Students enrolled in a B.S., B.S.Ed. or B.F.A. program in the School of Arts and Sciences or the School of Professional Studies need only one semester of a world language with the exception of speech and language disabilities majors (SLD/SLDW), who must successfully complete the fourth semester (202) of a college-level world language sequence. Students in the program listed above may meet the world language requirements by: 

1) successful completion of a one-semester college-level world language course (101) or the equivalent;

2) having earned a final grade of 85 or higher in the third year of high school world language study or a passing grade in any subsequent year of high school world language study; or

3) having earned a score of 85 or higher on a foreign language Regents Exam or a local exam aligned with a discontinued Regents Exam.

Students enrolled in the B.S. program in early childhood, childhood, early childhood and childhood, adolescence education, inclusive special education and the B.S. in Speech and Hearing Science must:

  • successfully complete the second semester (102) of a college-level world language sequence or
  • confirm proficiency equivalent to successful completion of the second semester (102) of a college-level world language sequence through a testing program approved by the Modern Languages Department.

Note: Some departments require specified courses in world language in support of their major program requirements in addition to those described above.

Writing Studies (6-8 cr. hr.)


Students must successfully complete CPN 100 or CPN 102 and CPN 101 or CPN 103 with a grade of C- or better.

Writing Intensive (6 cr. hr.)


Writing intensive courses must be taken at SUNY Cortland and must include at least one course in the major; the other course can be in or out of the major.

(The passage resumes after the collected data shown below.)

crystal & symmetry & case & theory & remark & result \\
\hline
*BCl$_{3}$ → *BCl$_{2}$ + *Cl on Mo(321) predosed with boron to 23.4 atoms nm⁻² & - & lateral cell area: 1.11 nm² & optB88-vdW//rev-vdW-DF2 & the same calculation in rev-vdW-DF2 missed its lab check on clean surfaces' barriers; the surface itself rearranges; the layer rearranges into a lower form than its reference; an adsorbed state may be short-lived; the layer has a lower arrangement that the search missed; the saddle has no imaginary mode on a rigid slab; counts from the reactant's rearranged layer & barrier height from the adsorbed reactant to the transition state 0.02 eV \\
the reaction RuO3(OH)* → RuO4* + H* on Ru(0001) & - & - & harmonic transition-state theory on rev-vdW-DF2 & this method missed its lab check on barriers & base-10 logarithm of the forward reaction rate constant in s⁻¹ at 200 °C 5.0; base-10 logarithm of the forward reaction rate constant in s⁻¹ at 300 °C 6.4; base-10 logarithm of the forward reaction rate constant in s⁻¹ at 400 °C 7.4; base-10 logarithm of the per-site reverse rate constant in s⁻¹ at 300 °C and unit coverages 5.1 \\
Ir(111) with adsorbed CHCHCCO & - & - & RPBE//rev-vdW-DF2 & the same calculation in rev-vdW-DF2 missed its lab check & formation energy (gas-phase references: CH$_{4}$, H$_{2}$O, H$_{2}$) 5.93 eV \\
GaN & - & substitutional Zn on the Ga site complexed with substitutional B on the Ga site (Zn$_{\mathrm{Ga}}$–B$_{\mathrm{Ga}}$), charge -1, C1 symmetry, local vibrational mode: the 2nd highest of 8 & r2SCAN & may lie within the host's longitudinal optical band & angle between the c axis and the displacement of the defect B atom 39 ° \\
RuTi & Pm$\bar{3}$m, #221 & vacancy-mediated Mo diffusion, on the Ti sublattice, in a pair with one Ti vacancy & optB86b-vdW on r²SCAN geometries & not checked against measurements; activation energies built on it missed their lab check & activation energy for migration in three dimensions 3.09 eV; maximum saddle-point energy of the dopant-moving jumps, with the lowest dopant–vacancy pair as zero 3.09 eV \\
Lu$_{3}$TlC & Pm$\bar{3}$m, #221 & geometry optimized at the r²SCAN level & HSE06 & its Fermi surface is small, so slight doping could change this greatly & ballistic conductance per unit area across the (001) plane 0.0401 ×10¹⁵ S/m²; ballistic conductance per unit area across the (110) plane 0.0366 ×10¹⁵ S/m²; ballistic conductance per unit area across the (111) plane 0.0373 ×10¹⁵ S/m² \\
overall reaction TiI4(g) + 4 SiH2I2(g) = TiSi2(s) + 2 SiI2(g) + 8 HI(g) & - & - & ωB97M(2) with measured sublimation enthalpies and rev-vdW-DF2's formation energy of the solid & the same calculation in ωB97M-V missed its lab check & Δ$_{r}$H(298 K) 7.62 eV \\
amorphous SiO$_{2}$ with 4.1 OH/nm² & - & reaction O-H* + MoCl5 → O-MoCl4* + HCl at a full inhibitor layer of acetic acid (bound by AcOH + OH* → C2H3O2* + H2O; 3.4 per nm²), slab cell with a surface area of 1.45 nm² & optB88-vdW//r²SCAN+rVV10 & not checked against measurements; one patch of a glass that a learned potential made; the slab has a lower form & transition-state energy referenced to the reactants at infinite separation 1.18 eV; activation barrier from the adsorbed state 2.40 eV; change in transition-state energy on inhibition, inhibited minus uninhibited, most favourable site on each surface 1.80 eV; energy of the adsorbed products relative to the separated reactants -0.24 eV; overall reaction energy, separated reactants to separated products 0.31 eV \\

Students must successfully complete CPN 100 or CPN 102 and CPN 101 or CPN 103 with a grade of C- or better before enrolling in a Writing Intensive course.

Presentation Skills


In fulfilling the basic communication learning outcomes, students must demonstrate skills and experience in making oral presentations, including self critique and peer critique of oral presentations. If a course is taught both in the traditional classroom and online, the traditional classroom delivery may be submitted for Presentation Skills (PRES) designation. Students cannot take an online course to satisfy the Presentation Skills requirement.